In a 1994 TV interview, with the late Judd Rose, Massachusetts Governor William Weld was in top form.
He was wildly popular, headed for reelection as Governor with over 70% of the vote. He had been narrowly elected in 1990. His rival, the late John Silber, called Weld a “carrot headed WASP.” Affable and witty, and slightly off beat, Weld was anything but stuffy. He contrasted well with the stern Boston University president. Silber came to strongly approve of Weld’s work as governor. Weld was a patrician. He married a Roosevelt. One descendant signed the Declaration of Independence. His tough on crime, low taxes, socially libertarian pitch was popular in the suburbs, and with swing voters, and he was everywhere talked about as one of the GOP’s rising stars.
During the interview Weld ruefully recalled a college theatrical production, in which he wore a bunny costume. Reflecting later on the difficulties his libertarian stance on social issues caused him, in an increasingly fundamentalist party, he deadpanned, “if it wasn’t for the women’s clothing, I could have been a contender.”
Raised on Long Island, educated at Oxford and Harvard, the young attorney was an early investor in the Boston alternative newspaper, The Real Paper, and was trounced in a run for state attorney general in 1978. Rudy Giuliani recommended him for appointment as US attorney for the Bay State. He sent mobsters and corrupt politicians to prison, and famously resigned to protest ethical transgressions of Reagan’s attorney general, Ed Meese.

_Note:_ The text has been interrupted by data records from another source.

First-principles data

ordered LiCl0.75Br0.25 in Cmmm, no. 65, ε_[100] = -1%, uniaxial; PBE (remark: without LO-TO splitting); top zone-centre optical mode: 398 cm⁻¹
MgZn3Se4 in Pm-3m; PBE; frequency of the lowest Γ-point optical mode (negative values denote imaginary frequencies): 30.45 cm⁻¹
In7AlP6Sb2 in Pm; HSE06; calculated band gap: 0.4 eV
Sr2RuNbO6 in P4/mmm, no. 123, pressure: 1.5 GPa; revPBE; total magnetic moment per atom: 0.0 μ_B/atom
RbYCdN2 in P-4m2; PBEsol; volume: 23 Å³ per atom
Be3ZnO4 in Pm, no. 6; PBE (remark: doubtful: it includes the strain energy of another functional's geometry); ΔHf: -2.3 eV per atom
Ag2CdGeSe4 in P1, no. 1; PBEsol; volume: 26 Å³ per atom
TiMoS4 in Pm, no. 6; LDA; DOS within ~0.2 eV of EF: 0.581 states/eV per atom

Reelected governor by the largest margin in Massachusetts history, Weld’s fortunes declined two years later. After considering a run for president in 1996, Weld instead challenged John Kerry for the senate, and lost badly. President Clinton nominated him to be ambassador to Mexico in 1997. Weld and Hillary Rodham were friends when they served together as young lawyers on the House Judiciary committee during the Nixon impeachment. Weld never took office. Senator Jesse Helms blocked Weld’s confirmation. In 2002 Weld divorced his wife of 27 years, a Harvard professor, the former Susan Roosevelt. He married novelist Leslie Marshall in 2003. He wrote a novel himself, titled Mackerel by Moonlight. He took the helm of Decker College in Kentucky, just as it went under. He moved to New York, and sought the GOP gubernatorial nomination in 2006, with the support of the state party’s sharp elbowed chairman, the late Steve Minarik. Weld lost to John Faso, who lost in November to Eliot Spitzer.

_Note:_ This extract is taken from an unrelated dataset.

First-principles data

Q: What does PBEsol give for Ru3 Si3 V1 Zr2 (Amm2, no. 38) (uniaxial [001] strain of +4.5%)?
A: The DOS within ~0.2 eV of EF is 0.723 states/eV per atom, the DOS spin polarization near EF is 2.08 %, the strain energy Es is 20.71 meV atom⁻¹ and the applied uniaxial stress (σ > 0 for tension) is 9.750 GPa.

Q: What does PBE give for N5 Nb2 Ta2 Zr1 (R3m, no. 160) (remark: doubtful)?
A: The DOS within ~0.2 eV of EF is 0.457 states/eV per atom.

The old traditional liberal Republicans from New England is long gone. No more Ed Brooke or Henry Cabot Lodge. Weld is no liberal. Tough on crime, in favor of low taxes, and happy to have government not do much of anything, Weld supported the presidential bids of Jack Kemp, Mitt Romney in 2008, and John Kasich in 2016. Booed at the 1992 GOP convention for speaking in favor of abortion rights, in the political wilderness for twenty years, Weld never gave any indication of interest in leaving the GOP. It took the rise of Donald Trump to accomplish that.
He surfaced in 2016 to run for vice president, on the Libertarian party ticket, with former New Mexico Governor Gary Johnson, another ex-Republican. Weld promised fealty to his new party, but by the end of the campaign, he was frankly saying that stopping Trump was more important than a Libertarian victory. Weld quickly rejoined the GOP after the election, and has embarked on a lonely, principled, mostly unnoticed challenge to the renomination of Donald Trump.
Weld evokes memories of an earlier politician’s quixotic NH primary challenge to an incumbent president of his own party. Weld’s humor is less bitter than Eugene McCarthy’s, but he displays the same insouciance, and coveys the same impression of squandered talent, which makes it difficult for people to take him seriously. However much Republicans like the judges and tax cuts, Weld is hoping that enough Republicans are repelled enough by Trump’s contempt for democratic norms to allow him do “better than expected.” His only advantage seems to be that expectations are so low. Weld also counts heavily on independent voters, who can opt to vote in the GOP primary. Were Weld to even approach the 42% McCarthy drew in 1968, forcing Lyndon Johnson into retirement, it would be an even bigger surprise.
Trump is far more popular with Republicans than LBJ was with Democrats. Trump may face the most intense opposition any president has faced since the Civil War, but supporters, well over 40% of the electorate, are clustered in the Republican party. Trump is more of a fellow traveler than an actual Republican. Those who cling to traditional Republicanism — modest government, civility, character, stewardship, internationalism — have been run off or silenced. The rest cling to the runaway Trump train, terrified perhaps, but not daring to let go.
Bill Weld was always a happy warrior. This time he is more of a wistful once. More like a conscientious objector to popular but immoral war. He must grasp the realities of the Trump party. His brand of Republicanism is long gone. He seems determined to bear witness, not with any expectation he will be thanked for it, but for history, and for those who will rebuild after, as Weld seems certain, the current train ride ends badly.